TEXT PROVIDED:
Also, a wider region in which the color difference is not less than 0.1 and not more than 1.4 indicates that the adhesion between the green sheets is better. Therefore, more favorably, there is a continuous region having a length of not less than 200 μm in the first direction D1 in which 0.1≤CDna≤1.4, and a continuous region having a length of not less than 200 μm in the first direction D1 in which 0.1≤CDnb≤1.4. Most favorably, there is a continuous region having a length of not less than 400 μm in the first direction D1 in which 0.1≤CDna≤1.4, and a continuous region having a length of not less than 400 μm in the first direction D1 in which 0.1≤CDnb≤1.4.

The number of the major layers 4 is not particularly limited. However, the number of the intermediate layers 5 also increases as the number of the major layers 4 increases. In other words, the ratio of oxidized regions in the silicon nitride substrate 1 increases. As a result, there may be a possibility of a reduction of the thermal conductivity or a reduction of the mechanical strength of the silicon nitride substrate 1. It is therefore favorable for the number of the major layers 4 to be not less than 2 and not more than 5.

It is favorable for the thermal conductivity of the silicon nitride substrate 1 to be not less than 50 W/(m·K). According to the embodiment, the thermal conductivity of the silicon nitride substrate 1 can be increased because pores or delamination defects are suppressed. It is more favorable for the thermal conductivity of the silicon nitride substrate 1 to be a thermal conductivity of not less than 60 W/(m·K). The thermal conductivity is measured by a laser flash method.

It is favorable for the three-point bending strength of the silicon nitride substrate 1 to be not less than 600 MPa. According to the embodiment, the three-point bending strength of the silicon nitride substrate 1 can be increased because pores or delamination defects are suppressed. It is favorable for the three-point bending strength of the silicon nitride substrate 1 to be not less than 650 MPa. The three-point bending strength is measured in accordance with ISO 23242 (2020).

FIG. 5 is a flowchart showing a method for producing the silicon nitride substrate 1 according to an embodiment.

BRIEF: List every distinct value that the silicon nitride substrate text above gives with a unit of measurement, and say what each one specifies.

EXTRACTED MATERIAL:
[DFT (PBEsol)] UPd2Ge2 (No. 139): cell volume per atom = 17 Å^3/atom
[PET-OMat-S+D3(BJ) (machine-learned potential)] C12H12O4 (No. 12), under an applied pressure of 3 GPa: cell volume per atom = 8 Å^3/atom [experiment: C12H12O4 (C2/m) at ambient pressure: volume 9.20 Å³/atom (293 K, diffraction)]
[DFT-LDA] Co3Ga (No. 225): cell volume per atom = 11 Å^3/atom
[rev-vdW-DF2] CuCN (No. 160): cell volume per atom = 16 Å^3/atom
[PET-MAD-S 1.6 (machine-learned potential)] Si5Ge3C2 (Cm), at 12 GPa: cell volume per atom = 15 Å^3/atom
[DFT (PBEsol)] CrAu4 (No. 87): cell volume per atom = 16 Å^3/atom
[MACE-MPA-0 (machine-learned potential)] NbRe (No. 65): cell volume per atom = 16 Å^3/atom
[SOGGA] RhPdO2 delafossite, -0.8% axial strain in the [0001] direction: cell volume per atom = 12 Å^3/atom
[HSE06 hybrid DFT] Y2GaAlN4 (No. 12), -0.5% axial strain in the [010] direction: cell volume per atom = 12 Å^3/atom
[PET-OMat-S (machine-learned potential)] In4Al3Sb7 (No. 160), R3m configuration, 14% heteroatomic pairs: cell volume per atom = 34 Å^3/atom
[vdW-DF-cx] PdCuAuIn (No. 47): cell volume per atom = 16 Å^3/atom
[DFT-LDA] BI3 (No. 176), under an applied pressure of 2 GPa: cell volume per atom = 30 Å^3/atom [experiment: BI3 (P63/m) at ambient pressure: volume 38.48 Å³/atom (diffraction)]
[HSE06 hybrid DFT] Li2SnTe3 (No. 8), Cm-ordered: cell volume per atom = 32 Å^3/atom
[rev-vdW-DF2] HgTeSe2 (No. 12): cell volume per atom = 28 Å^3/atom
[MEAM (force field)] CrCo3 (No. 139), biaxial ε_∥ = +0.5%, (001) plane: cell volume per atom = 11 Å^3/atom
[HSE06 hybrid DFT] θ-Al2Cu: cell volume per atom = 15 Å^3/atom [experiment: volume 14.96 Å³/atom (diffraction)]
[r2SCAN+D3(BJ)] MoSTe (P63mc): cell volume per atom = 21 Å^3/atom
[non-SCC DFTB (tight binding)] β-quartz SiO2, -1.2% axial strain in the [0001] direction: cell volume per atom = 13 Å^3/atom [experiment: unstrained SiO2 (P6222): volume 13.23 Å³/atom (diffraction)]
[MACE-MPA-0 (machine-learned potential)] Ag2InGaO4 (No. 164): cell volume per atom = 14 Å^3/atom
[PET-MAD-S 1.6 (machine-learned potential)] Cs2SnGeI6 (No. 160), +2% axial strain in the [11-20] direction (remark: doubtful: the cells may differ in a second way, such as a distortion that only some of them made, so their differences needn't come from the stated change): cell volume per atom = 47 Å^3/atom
...
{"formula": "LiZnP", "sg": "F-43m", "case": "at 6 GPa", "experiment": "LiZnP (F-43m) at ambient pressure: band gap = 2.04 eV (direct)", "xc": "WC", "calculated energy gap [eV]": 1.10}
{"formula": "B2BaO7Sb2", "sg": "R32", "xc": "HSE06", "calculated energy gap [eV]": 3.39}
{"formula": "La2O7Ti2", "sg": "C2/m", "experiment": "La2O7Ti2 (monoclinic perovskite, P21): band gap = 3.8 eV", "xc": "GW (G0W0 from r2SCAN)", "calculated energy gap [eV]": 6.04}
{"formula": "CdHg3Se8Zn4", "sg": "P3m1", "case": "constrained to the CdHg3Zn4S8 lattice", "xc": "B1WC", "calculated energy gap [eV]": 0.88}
* * *
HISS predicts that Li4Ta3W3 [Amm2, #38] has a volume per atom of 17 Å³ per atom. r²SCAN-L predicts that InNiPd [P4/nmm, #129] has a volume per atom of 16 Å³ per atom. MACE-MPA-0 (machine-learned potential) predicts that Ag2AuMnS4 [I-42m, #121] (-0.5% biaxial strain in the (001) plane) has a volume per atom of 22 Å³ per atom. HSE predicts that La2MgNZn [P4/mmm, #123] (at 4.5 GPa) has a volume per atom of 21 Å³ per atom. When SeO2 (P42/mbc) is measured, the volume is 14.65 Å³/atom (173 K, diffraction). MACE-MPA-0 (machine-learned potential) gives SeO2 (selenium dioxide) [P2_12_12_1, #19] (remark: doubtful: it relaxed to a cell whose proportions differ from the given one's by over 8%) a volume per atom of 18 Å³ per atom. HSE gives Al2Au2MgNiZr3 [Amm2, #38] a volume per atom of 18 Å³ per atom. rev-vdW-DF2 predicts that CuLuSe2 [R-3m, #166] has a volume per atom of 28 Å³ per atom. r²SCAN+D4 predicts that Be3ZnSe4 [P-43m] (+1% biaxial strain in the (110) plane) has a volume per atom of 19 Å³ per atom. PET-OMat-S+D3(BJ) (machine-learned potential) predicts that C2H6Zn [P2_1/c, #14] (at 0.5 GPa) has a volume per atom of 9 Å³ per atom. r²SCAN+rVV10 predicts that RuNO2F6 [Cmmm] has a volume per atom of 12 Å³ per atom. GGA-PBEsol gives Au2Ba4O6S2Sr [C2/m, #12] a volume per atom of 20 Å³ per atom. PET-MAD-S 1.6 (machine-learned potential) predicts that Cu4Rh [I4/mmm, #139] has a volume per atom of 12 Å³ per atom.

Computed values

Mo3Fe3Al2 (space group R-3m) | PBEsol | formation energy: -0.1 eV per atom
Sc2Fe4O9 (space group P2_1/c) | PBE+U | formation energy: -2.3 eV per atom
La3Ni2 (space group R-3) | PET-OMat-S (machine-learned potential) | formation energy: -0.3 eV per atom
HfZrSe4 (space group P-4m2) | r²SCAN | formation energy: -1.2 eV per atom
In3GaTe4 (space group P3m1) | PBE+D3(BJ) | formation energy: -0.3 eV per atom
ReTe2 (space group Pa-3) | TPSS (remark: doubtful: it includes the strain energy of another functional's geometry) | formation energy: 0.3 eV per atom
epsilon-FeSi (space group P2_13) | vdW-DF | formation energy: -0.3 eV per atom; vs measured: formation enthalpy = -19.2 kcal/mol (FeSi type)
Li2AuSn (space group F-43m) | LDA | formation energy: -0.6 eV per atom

COMPLETED TASK:
- 200 μm: more favorable minimum length, in the first direction D1, of each continuous region (0.1≤CDna≤1.4 and 0.1≤CDnb≤1.4)
- 400 μm: most favorable minimum length of each of those regions
- 50 W/(m·K): favorable minimum thermal conductivity
- 60 W/(m·K): more favorable minimum thermal conductivity
- 600 MPa: favorable minimum three-point bending strength
- 650 MPa: a second favorable minimum three-point bending strength